List every number written in digits in the volleyball article below, in order of appearance, including those that form part of a date or an event name.

▶ **Text passage**
************

Over 9,000 volleyball players are participating in the Junior Olympic Volleyball Tournament at the South Towne Expo Center in Sandy.
Tom Smart, Deseret News
SANDY Kevin Ring grew up in Oregon and never had the chance to play much volleyball with other boys.
"There was no boys volleyball at all," said Ring, who is now the head men's volleyball coach of the University of California San Diego. "I just went to girls volleyball camps. ... I played in P.E., and the coach that ran the camps just let me play with the girls. I learned a lot."
Ring was a very good student and studied chemistry. He chose to go to UC San Diego and was able to make the team.
"I had the opportunity to combine two things I love," he said.
Now he offers young men that same chance to play college volleyball and it's an opportunity that not many men get. That's because if a school has a volleyball team, it has very few scholarships to offer. Ring was watching the country's best volleyball players competing in the 2008 USA Volleyball Junior Olympic Boys Championship at the South Towne Expo Center Wednesday. He said college coaches attend the tournament because they can see all the best players in one stop as 384 teams play in different tournaments until July 9.

************

▶ **The data**
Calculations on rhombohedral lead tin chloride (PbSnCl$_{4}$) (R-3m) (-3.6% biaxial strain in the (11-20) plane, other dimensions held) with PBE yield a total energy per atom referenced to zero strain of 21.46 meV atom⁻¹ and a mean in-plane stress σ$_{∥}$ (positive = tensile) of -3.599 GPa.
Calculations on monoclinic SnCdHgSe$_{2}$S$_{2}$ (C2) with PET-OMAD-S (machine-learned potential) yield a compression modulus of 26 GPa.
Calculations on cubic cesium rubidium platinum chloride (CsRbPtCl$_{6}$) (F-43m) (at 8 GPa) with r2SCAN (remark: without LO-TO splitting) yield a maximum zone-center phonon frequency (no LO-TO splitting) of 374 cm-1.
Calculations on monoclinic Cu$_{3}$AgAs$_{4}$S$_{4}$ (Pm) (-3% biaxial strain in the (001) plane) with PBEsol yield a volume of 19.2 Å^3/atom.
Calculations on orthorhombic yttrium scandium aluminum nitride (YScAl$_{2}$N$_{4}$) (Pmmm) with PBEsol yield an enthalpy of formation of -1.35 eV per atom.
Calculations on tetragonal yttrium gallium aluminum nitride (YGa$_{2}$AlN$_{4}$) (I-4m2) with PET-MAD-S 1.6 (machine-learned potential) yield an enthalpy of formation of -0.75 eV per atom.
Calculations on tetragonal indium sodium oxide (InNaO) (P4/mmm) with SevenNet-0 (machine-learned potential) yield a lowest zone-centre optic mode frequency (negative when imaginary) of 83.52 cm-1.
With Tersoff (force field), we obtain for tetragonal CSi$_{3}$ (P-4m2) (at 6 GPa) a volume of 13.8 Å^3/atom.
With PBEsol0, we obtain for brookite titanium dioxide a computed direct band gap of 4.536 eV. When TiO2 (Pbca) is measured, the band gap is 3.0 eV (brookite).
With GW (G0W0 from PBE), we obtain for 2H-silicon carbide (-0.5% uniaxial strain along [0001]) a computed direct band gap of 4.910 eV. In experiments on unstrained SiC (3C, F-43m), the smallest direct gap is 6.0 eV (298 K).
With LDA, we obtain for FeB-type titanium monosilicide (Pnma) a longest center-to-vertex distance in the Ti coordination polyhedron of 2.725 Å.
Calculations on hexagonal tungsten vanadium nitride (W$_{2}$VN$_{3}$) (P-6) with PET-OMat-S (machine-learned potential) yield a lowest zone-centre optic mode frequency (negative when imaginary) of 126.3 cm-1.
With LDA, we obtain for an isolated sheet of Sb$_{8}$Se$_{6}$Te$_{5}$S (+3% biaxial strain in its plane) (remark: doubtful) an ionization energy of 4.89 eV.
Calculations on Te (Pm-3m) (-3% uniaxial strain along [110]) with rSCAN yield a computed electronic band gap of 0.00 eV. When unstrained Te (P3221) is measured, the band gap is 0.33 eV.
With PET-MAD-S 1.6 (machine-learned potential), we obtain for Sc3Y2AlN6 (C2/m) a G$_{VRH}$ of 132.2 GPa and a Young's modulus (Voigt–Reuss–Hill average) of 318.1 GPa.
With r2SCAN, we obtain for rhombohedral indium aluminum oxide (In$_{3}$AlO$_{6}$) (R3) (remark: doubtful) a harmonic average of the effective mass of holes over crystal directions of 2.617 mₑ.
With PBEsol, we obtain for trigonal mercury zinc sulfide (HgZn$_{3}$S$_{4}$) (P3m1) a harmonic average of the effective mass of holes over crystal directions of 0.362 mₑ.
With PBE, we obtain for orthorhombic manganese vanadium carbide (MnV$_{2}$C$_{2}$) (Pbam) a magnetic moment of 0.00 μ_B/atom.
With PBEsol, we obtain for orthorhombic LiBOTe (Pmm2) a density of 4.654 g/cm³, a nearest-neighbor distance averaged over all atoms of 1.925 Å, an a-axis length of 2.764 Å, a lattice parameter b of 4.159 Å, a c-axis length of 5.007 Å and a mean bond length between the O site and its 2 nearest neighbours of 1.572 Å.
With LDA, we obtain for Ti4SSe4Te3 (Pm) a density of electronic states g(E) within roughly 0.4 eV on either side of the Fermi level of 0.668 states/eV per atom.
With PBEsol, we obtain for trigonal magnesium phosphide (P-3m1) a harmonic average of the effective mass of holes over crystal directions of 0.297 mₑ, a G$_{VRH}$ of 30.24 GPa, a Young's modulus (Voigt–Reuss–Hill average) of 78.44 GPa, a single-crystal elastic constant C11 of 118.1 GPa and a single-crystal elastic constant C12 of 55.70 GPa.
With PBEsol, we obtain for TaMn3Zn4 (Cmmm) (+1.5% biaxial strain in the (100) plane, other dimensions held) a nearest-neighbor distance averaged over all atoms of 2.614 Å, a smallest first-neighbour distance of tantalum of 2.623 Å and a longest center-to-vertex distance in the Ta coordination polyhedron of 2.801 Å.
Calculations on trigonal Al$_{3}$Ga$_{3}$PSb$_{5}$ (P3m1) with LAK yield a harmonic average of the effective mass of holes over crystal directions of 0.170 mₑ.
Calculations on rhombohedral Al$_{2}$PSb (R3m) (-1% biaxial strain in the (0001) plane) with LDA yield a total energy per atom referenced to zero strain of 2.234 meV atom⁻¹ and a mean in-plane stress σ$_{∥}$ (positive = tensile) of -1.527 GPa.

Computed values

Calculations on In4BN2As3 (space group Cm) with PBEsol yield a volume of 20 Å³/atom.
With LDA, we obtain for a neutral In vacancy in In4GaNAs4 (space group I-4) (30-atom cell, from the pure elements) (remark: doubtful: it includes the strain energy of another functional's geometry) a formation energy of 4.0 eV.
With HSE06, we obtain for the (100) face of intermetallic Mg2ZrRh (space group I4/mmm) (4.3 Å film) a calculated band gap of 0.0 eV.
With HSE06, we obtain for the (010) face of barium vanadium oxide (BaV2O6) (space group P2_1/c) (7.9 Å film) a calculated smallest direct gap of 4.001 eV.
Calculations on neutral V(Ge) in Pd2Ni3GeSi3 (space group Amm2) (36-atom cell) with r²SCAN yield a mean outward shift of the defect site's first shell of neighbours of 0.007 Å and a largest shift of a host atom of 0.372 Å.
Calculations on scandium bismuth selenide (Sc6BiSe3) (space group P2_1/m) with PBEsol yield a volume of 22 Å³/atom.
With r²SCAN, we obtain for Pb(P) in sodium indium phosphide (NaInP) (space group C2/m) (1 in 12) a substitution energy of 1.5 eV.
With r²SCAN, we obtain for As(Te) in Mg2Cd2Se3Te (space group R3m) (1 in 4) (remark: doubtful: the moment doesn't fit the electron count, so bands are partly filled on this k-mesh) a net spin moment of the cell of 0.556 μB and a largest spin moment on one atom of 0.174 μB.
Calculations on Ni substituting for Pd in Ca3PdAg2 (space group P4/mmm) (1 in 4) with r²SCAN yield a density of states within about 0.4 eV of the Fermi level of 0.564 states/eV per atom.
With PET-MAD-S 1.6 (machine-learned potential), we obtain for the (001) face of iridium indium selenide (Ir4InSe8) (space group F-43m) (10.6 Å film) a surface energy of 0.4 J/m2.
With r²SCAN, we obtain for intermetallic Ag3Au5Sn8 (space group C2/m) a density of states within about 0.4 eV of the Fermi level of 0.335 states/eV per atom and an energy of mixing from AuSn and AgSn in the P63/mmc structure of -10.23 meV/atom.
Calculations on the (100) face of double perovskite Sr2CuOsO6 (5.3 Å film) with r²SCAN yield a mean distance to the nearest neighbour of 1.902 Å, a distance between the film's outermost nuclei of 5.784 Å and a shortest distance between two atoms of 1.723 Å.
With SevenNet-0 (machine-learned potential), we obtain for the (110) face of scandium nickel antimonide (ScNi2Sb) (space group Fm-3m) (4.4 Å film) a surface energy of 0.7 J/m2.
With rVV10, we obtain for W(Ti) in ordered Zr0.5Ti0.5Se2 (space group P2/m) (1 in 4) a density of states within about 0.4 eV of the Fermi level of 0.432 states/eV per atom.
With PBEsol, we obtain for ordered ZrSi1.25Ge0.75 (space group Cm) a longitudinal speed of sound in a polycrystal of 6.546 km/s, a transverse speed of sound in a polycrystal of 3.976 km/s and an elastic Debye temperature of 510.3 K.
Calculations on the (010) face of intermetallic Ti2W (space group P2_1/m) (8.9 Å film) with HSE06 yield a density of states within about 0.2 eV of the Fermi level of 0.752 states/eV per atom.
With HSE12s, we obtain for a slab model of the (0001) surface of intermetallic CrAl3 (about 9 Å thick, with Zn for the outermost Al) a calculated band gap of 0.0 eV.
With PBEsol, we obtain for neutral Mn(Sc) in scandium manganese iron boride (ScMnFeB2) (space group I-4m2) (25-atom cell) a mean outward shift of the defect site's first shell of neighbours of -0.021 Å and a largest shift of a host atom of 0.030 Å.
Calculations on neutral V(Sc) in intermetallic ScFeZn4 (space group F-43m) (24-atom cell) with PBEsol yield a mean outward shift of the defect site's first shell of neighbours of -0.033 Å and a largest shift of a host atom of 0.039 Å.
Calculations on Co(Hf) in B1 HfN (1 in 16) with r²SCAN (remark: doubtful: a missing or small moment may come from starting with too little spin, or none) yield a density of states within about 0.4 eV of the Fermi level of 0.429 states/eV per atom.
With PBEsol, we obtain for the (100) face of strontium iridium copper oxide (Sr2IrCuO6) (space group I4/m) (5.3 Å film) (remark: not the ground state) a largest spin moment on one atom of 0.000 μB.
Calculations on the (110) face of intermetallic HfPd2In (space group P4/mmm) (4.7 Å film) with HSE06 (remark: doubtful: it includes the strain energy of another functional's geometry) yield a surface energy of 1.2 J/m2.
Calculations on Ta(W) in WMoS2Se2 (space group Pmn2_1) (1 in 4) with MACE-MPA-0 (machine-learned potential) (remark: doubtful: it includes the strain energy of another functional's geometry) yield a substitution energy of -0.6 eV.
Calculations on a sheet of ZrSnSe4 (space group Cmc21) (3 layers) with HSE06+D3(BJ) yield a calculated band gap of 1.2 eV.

************

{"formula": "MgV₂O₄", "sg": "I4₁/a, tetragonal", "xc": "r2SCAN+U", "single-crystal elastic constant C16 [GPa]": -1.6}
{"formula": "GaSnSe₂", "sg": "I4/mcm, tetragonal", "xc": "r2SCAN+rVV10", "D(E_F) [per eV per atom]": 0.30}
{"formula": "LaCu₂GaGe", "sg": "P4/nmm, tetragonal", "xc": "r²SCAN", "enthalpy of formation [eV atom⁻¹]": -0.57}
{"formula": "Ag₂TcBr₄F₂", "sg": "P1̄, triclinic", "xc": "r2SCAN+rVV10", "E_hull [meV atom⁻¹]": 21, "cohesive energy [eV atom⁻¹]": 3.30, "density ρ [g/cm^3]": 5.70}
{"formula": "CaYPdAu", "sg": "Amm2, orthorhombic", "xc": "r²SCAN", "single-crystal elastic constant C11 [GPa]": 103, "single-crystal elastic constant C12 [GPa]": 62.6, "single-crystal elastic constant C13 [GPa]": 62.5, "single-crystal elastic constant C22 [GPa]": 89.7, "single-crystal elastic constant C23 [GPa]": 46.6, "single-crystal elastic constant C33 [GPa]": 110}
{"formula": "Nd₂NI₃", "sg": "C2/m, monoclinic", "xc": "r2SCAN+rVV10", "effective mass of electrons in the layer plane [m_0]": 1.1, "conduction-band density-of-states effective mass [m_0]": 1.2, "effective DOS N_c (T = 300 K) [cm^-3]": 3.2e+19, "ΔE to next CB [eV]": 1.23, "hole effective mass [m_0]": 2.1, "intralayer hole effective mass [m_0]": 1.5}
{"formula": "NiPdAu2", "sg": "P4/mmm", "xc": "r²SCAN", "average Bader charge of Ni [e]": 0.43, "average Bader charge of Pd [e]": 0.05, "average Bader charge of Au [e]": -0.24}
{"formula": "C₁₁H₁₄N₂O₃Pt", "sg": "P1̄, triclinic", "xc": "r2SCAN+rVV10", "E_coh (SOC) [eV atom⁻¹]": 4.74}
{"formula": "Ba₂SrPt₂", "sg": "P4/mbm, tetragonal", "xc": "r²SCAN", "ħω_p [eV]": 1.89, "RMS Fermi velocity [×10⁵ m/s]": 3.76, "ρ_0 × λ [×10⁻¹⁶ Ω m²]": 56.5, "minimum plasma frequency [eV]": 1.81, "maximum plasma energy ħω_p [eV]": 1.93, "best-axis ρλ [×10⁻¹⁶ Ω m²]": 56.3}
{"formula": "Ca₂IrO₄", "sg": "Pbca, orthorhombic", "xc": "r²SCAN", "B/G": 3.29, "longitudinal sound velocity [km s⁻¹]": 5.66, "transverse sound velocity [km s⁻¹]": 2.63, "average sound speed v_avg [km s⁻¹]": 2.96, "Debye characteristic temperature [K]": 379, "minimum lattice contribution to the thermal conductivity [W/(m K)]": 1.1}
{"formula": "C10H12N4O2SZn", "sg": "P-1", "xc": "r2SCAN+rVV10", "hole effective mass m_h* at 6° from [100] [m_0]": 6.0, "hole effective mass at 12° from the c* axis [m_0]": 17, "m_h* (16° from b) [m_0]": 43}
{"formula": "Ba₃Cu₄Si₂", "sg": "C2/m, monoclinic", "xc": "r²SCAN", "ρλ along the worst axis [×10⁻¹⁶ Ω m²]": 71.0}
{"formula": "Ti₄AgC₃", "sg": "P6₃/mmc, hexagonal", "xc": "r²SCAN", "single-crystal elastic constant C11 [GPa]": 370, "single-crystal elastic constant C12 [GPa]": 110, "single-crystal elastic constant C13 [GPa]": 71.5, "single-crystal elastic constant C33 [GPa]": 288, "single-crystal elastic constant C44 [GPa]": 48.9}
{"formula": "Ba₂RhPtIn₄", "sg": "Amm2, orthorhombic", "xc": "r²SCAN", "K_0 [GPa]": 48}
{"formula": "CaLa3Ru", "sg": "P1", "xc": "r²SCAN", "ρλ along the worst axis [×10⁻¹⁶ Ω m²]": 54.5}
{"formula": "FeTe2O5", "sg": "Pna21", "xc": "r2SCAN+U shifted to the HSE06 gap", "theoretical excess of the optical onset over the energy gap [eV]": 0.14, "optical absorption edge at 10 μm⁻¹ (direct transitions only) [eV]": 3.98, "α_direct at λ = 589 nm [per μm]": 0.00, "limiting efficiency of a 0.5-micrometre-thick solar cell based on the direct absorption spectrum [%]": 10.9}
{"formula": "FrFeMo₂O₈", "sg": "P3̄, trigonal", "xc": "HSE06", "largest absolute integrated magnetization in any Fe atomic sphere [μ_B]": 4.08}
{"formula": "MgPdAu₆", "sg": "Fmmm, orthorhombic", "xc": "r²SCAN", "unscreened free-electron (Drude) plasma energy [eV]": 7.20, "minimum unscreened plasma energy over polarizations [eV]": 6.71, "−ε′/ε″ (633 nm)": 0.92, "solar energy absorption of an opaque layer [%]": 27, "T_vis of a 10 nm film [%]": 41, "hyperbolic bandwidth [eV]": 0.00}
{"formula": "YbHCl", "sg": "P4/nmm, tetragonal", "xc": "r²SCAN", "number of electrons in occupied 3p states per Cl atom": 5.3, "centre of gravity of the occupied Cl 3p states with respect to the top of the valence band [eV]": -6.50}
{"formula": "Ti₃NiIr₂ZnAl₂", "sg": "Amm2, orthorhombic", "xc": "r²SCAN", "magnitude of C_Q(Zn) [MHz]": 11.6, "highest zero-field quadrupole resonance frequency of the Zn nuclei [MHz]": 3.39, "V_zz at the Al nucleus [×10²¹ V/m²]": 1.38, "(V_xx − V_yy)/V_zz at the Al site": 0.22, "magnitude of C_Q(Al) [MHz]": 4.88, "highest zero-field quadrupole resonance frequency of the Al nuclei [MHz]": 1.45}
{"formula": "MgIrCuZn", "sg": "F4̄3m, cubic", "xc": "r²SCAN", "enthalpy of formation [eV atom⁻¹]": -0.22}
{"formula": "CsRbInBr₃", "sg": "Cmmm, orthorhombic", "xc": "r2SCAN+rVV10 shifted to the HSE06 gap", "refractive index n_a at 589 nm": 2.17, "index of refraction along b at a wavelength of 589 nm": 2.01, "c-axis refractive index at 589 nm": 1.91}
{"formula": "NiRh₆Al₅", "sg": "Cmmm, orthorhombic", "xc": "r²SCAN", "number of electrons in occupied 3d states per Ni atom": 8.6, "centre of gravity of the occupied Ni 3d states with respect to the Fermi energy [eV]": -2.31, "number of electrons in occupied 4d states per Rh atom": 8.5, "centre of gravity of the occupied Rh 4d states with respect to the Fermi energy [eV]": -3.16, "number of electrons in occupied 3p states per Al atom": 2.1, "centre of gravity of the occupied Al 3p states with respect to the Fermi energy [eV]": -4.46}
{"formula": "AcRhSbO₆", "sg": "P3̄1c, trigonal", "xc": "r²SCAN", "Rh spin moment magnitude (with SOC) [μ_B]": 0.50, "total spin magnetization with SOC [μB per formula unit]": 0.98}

************

▶ **Response below**
9,000; 2008; 384; 9